Syrian war policy will ‘haunt’ Obama, experts say

WASHINGTON (AA) – Experts say consequences of the Syria war will “haunt” President Barack Obama even after he leaves office next year, as he has failed to handle the crisis that has killed more than 360,000 people since 2011.

Obama has been criticized for not following a decisive strategy in Syria since the civil war started.

In 2014, the Obama administration said fighting Daesh was its top priority. Previously, toppling the government of Syrian President Bashar al-Assad was its first priority. Since then, replacing the Syrian leader has been a secondary issue for Obama.

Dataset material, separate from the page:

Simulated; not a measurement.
{"material": "bilayer ZrCl₂", "family": "bilayers of layered halides, oxides and other crystals", "design": {"layer": "ZrCl2"}, "joint": "bilayer ZrCl₂", "method": "Two layers in vacuum, at 0 K, with their atoms and lattice relaxed in r²SCAN+rVV10 (PAW, 500 eV, and 700 eV for the lattice). They are also pressed up to 1.2 Å closer and relaxed again, and the lower minimum is kept. Stiffnesses are those between the layers' centres of mass, with each plane of atoms free to move as a whole, and that for shear is the mean of two directions. The parted layers keep the joint's lattice. Where a crystal has two unlike gaps that alternate, only one is calculated. Band gaps are found on a k-mesh, where any spin–orbit shift is r²SCAN's, and any shift to HSE06 is interpolated from a mesh that may be coarser. Energies and forces have no spin–orbit coupling or dipole correction. No other stacking, magnetic order or charge-density wave is sought.", "check_against_measurements": {"summary": "The gap was compared with those of 43 bulk crystals (Crystallography Open Database), 36 of them with halogens outermost. On the 40 that gave a value it was 0.02 Å too wide on average, and 0.11 Å off in a change between two of them, against 1.0 Å for predicting none. Only three had gaps under 2 Å, which came out about 0.16 Å too narrow, and without them the error is 0.09 Å against 0.46. All but one had at most 8 atoms in a layer's cell, as only half of the list does. The comparison leaves out hydroxides, which are unchecked, and five layers with pnictogens outermost that had been compared earlier, one of which was 1.1 Å wider than its bulk crystal. The stiffnesses were compared with 13 crystals' each, nearly all from a bulk crystal's elastic constants or vibrations, which needn't be a bilayer's. A change in the shear stiffness was off by a factor of 2.3, against 2.7 for predicting none, and one in the normal stiffness by a factor of 2.6, which is no better than predicting none. Without that same pnictogen the factors are 1.5 and 1.9. The work of separation is unchecked.", "properties": {"gap between the layers": {"bar": "met", "least_change_taken_as_resolved": "0.35 Å"}}, "failed": {"normal stiffness": "an error in a change of 0.96 in the logarithm, against a bar of 0.25 and 0.88 for predicting no change"}}, "start": "The layers began as they lie in a measured crystal, of space group 160 (the Crystallography Open Database's entry 1530902; Vestnik Moskovskogo Universiteta, Khimiya 14, 67, 1973). Their gap began at 3.07 Å. Once relaxed, they were pressed 1.2 Å closer and relaxed again, which led to the same energy, within 0.002 J/m².", "spins": "The calculation has no spin polarisation, since parallel spins didn't lower the energy of one layer, as it began, by over 5 meV a cell.", "k_mesh": [18, 18], "values": {"normal_stiffness_GPa_per_nm": 58.7, "breathing_mode_per_cm": 35.0, "breathing_mode_share_of_rigid_motion": 1.0, "shear_stiffness_GPa_per_nm": 13.2, "shear_modes_per_cm": [16.6, 16.6], "gap_between_outermost_nuclei_angstrom": 3.052, "nearest_atoms": "Cl–Cl", "nearest_distance_angstrom": 3.63, "work_of_separation_J_per_m2": 0.252, "rigid_pull_angstrom_and_J_per_m2": [[-0.36, 0.0623], [-0.18, 0.0125], [0.0, 0.0], [0.18, 0.0081], [0.36, 0.0265], [0.54, 0.0489], [0.72, 0.0718], [0.9, 0.0934], [1.08, 0.1128]], "one_layer_as_it_lies_in_the_joint": {"method": "HSE06 plus r²SCAN's spin–orbit shift", "band_gap_eV": 1.54}, "bilayer": {"method": "HSE06 plus r²SCAN's spin–orbit shift", "band_gap_eV": 1.45}}, "structure_before_relaxing": {"lattice_angstrom": [[3.382, 0.0, 0.0], [-1.691, 2.9289, 0.0], [0.0, 0.0, 25.92]], "symbols": ["Zr", "Cl", "Cl", "Zr", "Cl", "Cl"], "positions_angstrom": [[0.0, 0.0, 9.727], [0.0, 1.953, 8.034], [0.0, 1.953, 11.426], [1.691, 0.976, 16.187], [0.0, 0.0, 14.494], [0.0, 0.0, 17.886]], "layer": [0, 0, 0, 1, 1, 1]}, "structure": {"lattice_angstrom": [[3.3882, 0.0, 0.0], [-1.6941, 2.9342, 0.0], [0.0, 0.0, 25.92]], "symbols": ["Zr", "Cl", "Cl", "Zr", "Cl", "Cl"], "positions_angstrom": [[0.0, 0.0, 9.721], [0.0, 1.956, 8.006], [0.0, 1.956, 11.434], [1.694, 0.978, 16.199], [0.0, 0.0, 14.486], [0.0, 0.0, 17.914]], "layer": [0, 0, 0, 1, 1, 1]}, "run_times": ["r²SCAN+rVV10 single points (3 atoms): 8 s on 4 vCPUs (AMD EPYC).", "r²SCAN+rVV10 single points (3 atoms): 7 s on 16 vCPUs (AMD EPYC).", "r²SCAN+rVV10 relaxation of the lattice in the DFT code, 2 runs (6 atoms): 61 to 139 s each on 4 vCPUs (AMD EPYC).", "r²SCAN+rVV10 relaxation, 3 runs (3 to 6 atoms): 10 to 22 s each on 4 vCPUs (AMD EPYC).", "r²SCAN+rVV10 single points, 6 runs (6 atoms): 42 to 289 s each on 4 vCPUs (AMD EPYC).", "r²SCAN+rVV10 band edges, 4 runs (3 to 6 atoms): 2 to 9 s each on 16 vCPUs (AMD EPYC, Intel Xeon).", "r²SCAN spin–orbit band edges, 2 runs (3 to 6 atoms): 6 to 15 s each on 16 vCPUs (AMD EPYC).", "HSE06 band edges, 2 runs (3 to 6 atoms): 6 to 13 s each on 16 vCPUs (AMD EPYC)."]}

Due to the “inaction” of the U.S. regarding Syria, experts told Anadolu Agency that Russia and Iran — two backers of the Assad regime — have changed the region’s balance of power for the benefit of Assad through military intervention.

With Russian military intervention to Syria in support of the Assad regime, the crisis worsened.

According to a tally compiled by Anadolu Agency, more than 361,000 people have been killed during the conflict.

President of Middle East Studies Center at Denver University, Professor Nadeer Hashimi, said the Obama administration’s approach to the issue was one of the reasons for the loss of thousands of lives.

Hashimi compares Obama’s Syria policy to former President Bill Clinton’s approach in the first years of the war in Bosnia-Herzegovina 20 years ago.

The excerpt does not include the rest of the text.